Welcome to my blog

I have created this site in order to provide performers, listeners and composers with a description of a composer's experiences with the creative process. The posts will provide discussions of the inspirations, challenges, and successes of a composer from the inception of the piece to the culmination in performance. I will provide a link to where you can see and hear the works in progress. Comments and questions are always welcomed. They will not posted unless you grant me permission.

Wednesday, May 5, 2010

The Art of Composition

I wrote this article for my Co-op Press Newsletter and thought I'd reproduce it here for those of you who do not receive the newsletter.

Dr. B

I have recently finished taking a course on North American Native American Art through the Yavapai College Osher Life-long Learning Institute where our teacher, John Acker, shared a definition of art as “combining what has come before into something new”. Immediately, I started to apply this definition to music and recalled a discussion that occurred on the Orchestra List News Group where it was pointed out that at many colleges and universities, potential composition students are not accepted because they believe in melody and tonality. It seems as though, beginning with the mid-twentieth century and continuing in our academic environments, newness is revered over sound artistic practices. As a result, anything that is rooted in music of the past is often rejected.

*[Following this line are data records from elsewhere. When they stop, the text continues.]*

Values estimated by a neural network for materials that may not exist

When KLi6Ti2SbO10 in P-3 is calculated with ML-r2SCAN meta-GGA, the average electron effective mass is 4.5 m_0.

We ran ML-r²SCAN+rVV10 on orthorhombic H4S11O2F2 in Cccm, #66 and found that its average electron effective mass is 2.04 m_0.

When triclinic Sn2NiV2Mn3P4O24 in P1, #1 is calculated with ML-r²SCAN+U, the average electron effective mass is 5.2 m_0.

We ran ML-r²SCAN+rVV10 on NaGdPo2 in R-3m and found that its average electron effective mass is 0.62 m_0.

When tetragonal Fe2ScLu3O9 in P4/nmm, #129 is calculated with ML-r2SCAN meta-GGA, the average electron effective mass is 5.7 m_0.

We ran ML-r²SCAN+rVV10 on Ca4Cu2SeS4 in Immm and found that its average electron effective mass is 0.45 m_0.

When monoclinic BiAgRbCl6 in C2, #5 is calculated with ML-r²SCAN+rVV10, the average electron effective mass is 16.6 m_0.

When rhombohedral C6H4N10S2Mg in R-3, #148 is calculated with ML-r²SCAN+rVV10, the average electron effective mass is 6.9 m_0.

We ran ML-r2SCAN meta-GGA on tetragonal Na9O7P in P-4m2, #115 and found that its average electron effective mass is 0.50 m_0.

We ran ML-r2SCAN meta-GGA on tetragonal AlLiSi2As4 in I-4, #82 and found that its average electron effective mass is 0.35 m_0.

When monoclinic In2BaSiS6 in C2/c, #15 is calculated with ML-r²SCAN+rVV10, the average electron effective mass is 0.50 m_0.

We ran ML-r²SCAN+rVV10 on hexagonal BaSHBr in P63mc, #186 and found that its average electron effective mass is 0.69 m_0.

We ran ML-r2SCAN meta-GGA on monoclinic Ag3Y5Te9 in C2, #5 and found that its average electron effective mass is 0.55 m_0.

We ran ML-r²SCAN+U on cubic TiNiBa2O6 in Fm-3m, #225 and found that its average electron effective mass is 0.77 m_0.

We ran ML-r2SCAN meta-GGA on monoclinic Li2Sr3Si2PH13 in P21/c, #14 and found that its average electron effective mass is 0.72 m_0.

When Ga(HF2)F2 in Immm is calculated with ML-r²SCAN+rVV10, the average electron effective mass is 0.57 m_0.

When monoclinic CoGdLi2Ba6O12 in C2/c, #15 is calculated with ML-r2SCAN meta-GGA, the average electron effective mass is 7.7 m_0.

We ran ML-r²SCAN+U on monoclinic Rb2AsVCl6 in C2/m, #12 and found that its average electron effective mass is 2.22 m_0.

When triclinic VTiLaO6 in P-1, #2 is calculated with ML-r²SCAN+rVV10, without spin-orbit coupling, over all directions, the average electron effective mass is 9.4 m_0.

When rhombohedral NbTlNa6O6 in R-3m, #166 is calculated with ML-r2SCAN meta-GGA, the average electron effective mass is 1.32 m_0.

We ran ML-r²SCAN+rVV10 on tetragonal Hg6Cs2Te7 in P42nm, #102 and found that its average electron effective mass is 0.110 m_0.

When cubic Cr4MnCdS8 in F-43m, #216 is calculated with ML-r2SCAN meta-GGA, the average electron effective mass is 0.72 m_0.

When orthorhombic PtCuCaO4 in Imma, #74 is calculated with ML-r²SCAN+U, the average electron effective mass is 3.2 m_0.

When orthorhombic ZnLaCsS3 in Cmcm, #63 is calculated with ML-r²SCAN+rVV10, the average electron effective mass is 0.67 m_0.

When tetragonal VMgCaO4 in I-42m, #121 is calculated with ML-r²SCAN+U, the average electron effective mass is 4.0 m_0.

We ran ML-r2SCAN meta-GGA on monoclinic Ta2K3AsS11 in Cc, #9 and found that its average electron effective mass is 3.1 m_0.

We ran ML-r2SCAN meta-GGA on trigonal AlKCs2F6 in P-3m1, #164 and found that its average electron effective mass is 0.48 m_0.

When monoclinic ZrTe2O8 in C2/c, #15 is calculated with ML-r²SCAN+rVV10, the average electron effective mass is 0.55 m_0.

We ran ML-HSE06 with spin-orbit coupling where it matters, over all directions on tetragonal MgCaK3SbO6 in P4/n, #85 and found that its average electron effective mass is 0.45 m_0.

We ran ML-r2SCAN meta-GGA on Y2Hf3Sc4Te2SeO24 in I-42m and found that its average electron effective mass is 1.32 m_0.

We ran ML-r2SCAN meta-GGA on tetragonal Ta2NdCsO7 in P4/mmm, #123 and found that its average electron effective mass is 0.52 m_0.

When BaUGaTe3S2 in C2/m is calculated with ML-r²SCAN+rVV10, the average electron effective mass is 4.1 m_0.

To illustrate this, I’d like to summarize two articles that appeared in the Music Educators Journal during the 1980s. In his article, “From Sound To Silence: The Classical Tradition and the Avant-Garde”, Robert Ehle states that there are two underlying basis of Western classical tradition; symbolic nature (program music, nationalism, etc.) and conscious craftsmanship. He later states that the downfall of the Western classical tradition is that the quest for new ideas without old associations has led to the abandonment of music as sound and the emphasis on music as pure idea. Roland Nadeau, in his article “The Crisis of Tonality: What is the Avant-Garde?”, illustrates Ehle’s points by pointing out that Schoenberg eliminated tonality, Bruitism (composition with noise) eliminated pitch, melody & harmony, electronic music eliminated traditional instruments and their players, Aleotoric music eliminated traditional form, and Cage eliminated composed sounds with 4’33”. Is the next step the elimination of the audience itself and is that already happening?

The discussion on the Orchestra List News Group illustrated that there are many composers writing music today who have not abandoned the traditions of music in order to create new and vibrant compositions. I highly recommend that every musician and music appreciator read Jon Winsor’s book “Breaking The Sound Barrier: An Argument for Mainstream Literary Music”. He gives credence to the definition of art that I heard in my art class and points the way towards a future of music composition that can create refreshing music without abandoning what has come before us. If you have a bias against all new music, please seek out these composers and give them a try. You will be glad you did.